Obama: right on recess consumer appt.: Cantwell
Source: Seattle Post-Intelligencer
President Obama was right to install Richard Cordray as head of the new Consumer Financial Protection Bureau after Republicans blocked Senate confirmation, Sen. Maria Cantwell, D-Wash., said Thursday.
“He is the ultimate watchdog when the existing watchdogs fail us,” Cantwell said in an interview. “It is important for the U.S. economy to understand there is a policeman on the beat.”
Republicans have reacted with outrage to Obama’s recess appointment of Cordray, a former Ohio attorney general, and the President’s filling of three vacancies on the National Labor Relations Board.

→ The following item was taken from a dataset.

Calculated properties

With DFT-r2SCAN, we obtain for Y2ScTe2 (space group P4/mbm) a volume of 26.6 Å³/atom. With DFT-r2SCAN, we obtain for SnPb$_{4}$SSe$_{4}$ (space group I4/m) a volume of 28.5 Å³/atom. Calculations on Al$_{3}$NiTi$_{2}$(10$\bar{1}$0) (space group P6$_{3}$/mmc) (8.8 Å thin film) with DFT-HSE06 yield a theoretical band gap of 0.00 eV. Calculations on Li substituting for Mg (next to 12 Mg) in Mg14YMn (space group P-6m2) (1 in 42) with DFT-PBEsol yield a density of states within about 0.4 eV of the Fermi level of 0.565 states/eV per atom, a spin polarisation near the Fermi level of -17.71 %, a net spin moment of the cell of 13.07 μB and a largest spin moment on one atom of 4.007 μB. Calculations on MnMgP(100) (space group P4/nmm) (3.7 Å thin film) with r2SCAN+SOC yield a net magnetic moment of 1.33 μB/atom. With DFT-PBEsol, we obtain for the (110) surface of Ta8Sn (space group I4/mmm) (6.9 Å film) a work function of 4.93 eV. Calculations on Ruddlesden-Popper strontium orthotitanate(100) (9.7 Å thin film) with DFT (LDA) (remark: doubtful: it includes the strain energy of another functional's geometry) yield a surface energy of 1.24 J/m2. With DFT-r2SCAN, we obtain for GaTi$_{2}$Si$_{3}$(010) (space group Amm2) (7.1 Å thin film) a mean distance to the nearest neighbour of 2.520 Å, a distance between the film's outermost nuclei of 5.701 Å and a shortest distance between two atoms of 2.432 Å. With DFT-HSE06, we obtain for Br$_{\mathrm{Cl}}$ in CuH$_{3}$NCl (space group I2$_{1}$3) (1-in-8 replacement) a substitution energy of 0.31 eV. Calculations on Sc4Rh2CoNi (space group C2/m) with BEEF-vdW yield a density of states within about 0.4 eV of the Fermi level of 0.609 states/eV per atom. With HISS+SOC, we obtain for PbB$_{2}$Se$_{4}$(100) (space group I422) (11.1 Å thin film) a theoretical band gap of 1.69 eV. Calculations on CsHSe(100) (space group P2$_{1}$/m) (9.5 Å thin film) with DFT (LDA) yield an electron affinity of 1.94 eV. With DFT-PBEsol, we obtain for CaY2InN (space group P4/mmm) a density of states within about 0.4 eV of the Fermi level of 0.376 states/eV per atom, a shear modulus (Hill average) of 63.93 GPa, a Young's modulus (Hill average) of 151.9 GPa, an elastic constant C11 of 170.2 GPa, an elastic constant C12 of 50.48 GPa and an elastic constant C13 of 37.19 GPa. With r2SCAN+D3(BJ), we obtain for CaNaClBr$_{2}$(100) (space group Cmcm) (6.2 Å thin film) an ionization energy of 5.94 eV. Calculations on P$_{\mathrm{S}}$ in AgTi$_{3}$S$_{6}$ (space group P$\bar{3}$1c) (1-in-24 replacement) with DFT-PBEsol yield a density of states within about 0.4 eV of the Fermi level of 0.369 states/eV per atom. With DFT-r2SCAN, we obtain for ordered K$_{0.4}$Li$_{0.6}$Br (space group C2/m) a formation energy of -1.93 eV/atom. With PBEsol+DMFT, we obtain for intermetallic Y2MnPt3Al4 (space group P-4m2) a largest lasting moment of a d shell in the paramagnet of 3.245 μB and a largest instantaneous moment of a d shell of 3.451 μB. Calculations on Pt$_{7}$Pd$_{5}$Sc$_{2}$Mg$_{2}$ (space group I$\bar{4}$2m) with DFT-HSE06 yield a theoretical band gap of 0.00 eV. With rVV10, we obtain for PtHfSe$_{2}$Te$_{2}$ (space group Cm) a theoretical band gap of 0.00 eV. Calculations on CrPO$_{5}$ (space group P4/n) with DFT-r2SCAN yield a largest spin moment on one atom of 1.114 μB. With DFT-PBEsol, we obtain for Pb$_{\mathrm{Ba}}$ in SnTiBa$_{2}$O$_{6}$ (space group Fm$\bar{3}$m) (1-in-8 replacement) a substitution energy of 4.36 eV. With DFT-HSE06, we obtain for the (010) surface of Ca2AuGa (space group Amm2) (4.1 Å film) a theoretical band gap of 0.00 eV. Calculations on Sn$_{\mathrm{Al}}$ (next to 4 P) in ordered AlP$_{0.75}$As$_{0.25}$ (space group P$\bar{4}$m2) (1-in-16 replacement) with DFT-r2SCAN (remark: doubtful) yield a substitution energy of 2.30 eV. Calculations on CoW(11$\bar{2}$0) (space group R$\bar{3}$m) (6.7 Å thin film) with DFT-HSE06 yield a work function of 4.08 eV. With DFT-PBEsol, we obtain for Ga$_{2}$AgSc$_{8}$ (space group C2/m) a shortest distance between two atoms of 2.741 Å. With DFT-PBEsol, we obtain for SnPtS(100) (space group Pca2$_{1}$) (6.1 Å thin film) an ionization energy of 5.51 eV. Calculations on the (10-10) surface of Zr6CuAs2 (space group P-62m) (6.4 Å film) with DFT (LDA) (remark: doubtful: it includes the strain energy of another functional's geometry) yield a surface energy of 1.95 J/m2. Calculations on Va$_{\mathrm{Cs}}^{0}$ in BiCs$_{2}$F$_{6}$ (space group P$\bar{3}$m1) (27-atom cell, μ$_{i}$ = μ$_{i}$(pure element)) with SevenNet-l3i5 (machine-learned potential) yield a formation energy of 4.93 eV. With mBEEF, we obtain for Va$_{\mathrm{Ag}}^{0}$ (site 1 of 2) in Al$_{2}$GaAg$_{3}$ (space group Pmmn) (24-atom simulation cell) (remark: doubtful) a density of states within about 0.4 eV of the Fermi level of 0.245 states/eV per atom. With DFT-PBEsol, we obtain for the (11-20) surface of LaRu (space group P63/mmc) (4.9 Å film) a surface energy of 1.05 J/m2. With DFT-HSE06, we obtain for Fe$_{\mathrm{Co}}^{0}$ in Co$_{4}$FeCuSe$_{8}$ (space group I$\bar{4}$m2) (28-atom cell, μ$_{i}$ = μ$_{i}$(pure element)) (remark: not the ground state; doubtful: it includes the strain energy of another functional's geometry) a formation energy of 0.65 eV. Calculations on RhSrF$_{6}$(11$\bar{2}$0) (space group R$\bar{3}$m) (10.8 Å thin film) with DFT-PBEsol yield a work function of 7.39 eV.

“President Obama arrogantly circumvented the American people with an unprecedented ‘recess’ appointment of more unelected, unaccountable, unconfirmed ‘Czars’,” Senate Minority Leader Mitch McConnell thundered in a fundraising letter.
The GOP’s outraged begs credulity. President Bush used a recess appointment in 2005 to install controversial conservative diplomat-lawyer John Bolton as U.S. Ambassador to the United Nations. Democrats in the Senate had blocked Bolton’s confirmation.
Bolton is now a frequent pundit on the Fox News Channel — unofficial broadcast wing of the Republican Party — which has carried cries of outrage over Obama’s use of recess appointments.
The Consumer Financial Protection Bureau, created by Congress in 2010, is designed as a watchdog over trading of derivatives, hedge fund manipulations and other causes of the near-meltdown of the U.S. economy in 2008.
Senate Republicans have blocked Cordray’s confirmation, demanding a weakening of the watchdog agency.
They’ve blocked a lot of other appointments. Nobel Prize-winning economist Peter Diamond could not win confirmation to the Federal Reserve Board. Senior National Geographic Society official Terry Garcia was prevented from becoming deputy commerce secretary.
During 2007-08, a Democratic-run Senate confirmed 740 of 981 appointments by President Bush. With Republicans frequently threatening filibusters, only 285 of 503 Obama appointments have gotten through the Senate in the last two years.
The Senate is “not doing much.,” Cantwell said, so the President is obligated to act.
“I think the administration needs to use every process available to enforce the law and give proper oversight to Wall Street,” she said. “With Congress at a standstill, the executive branch is fulfilling its obligation and that is important.
“I think it is very important there is more oversight in Washington (D.C.) about the rules Wall Street must play by.”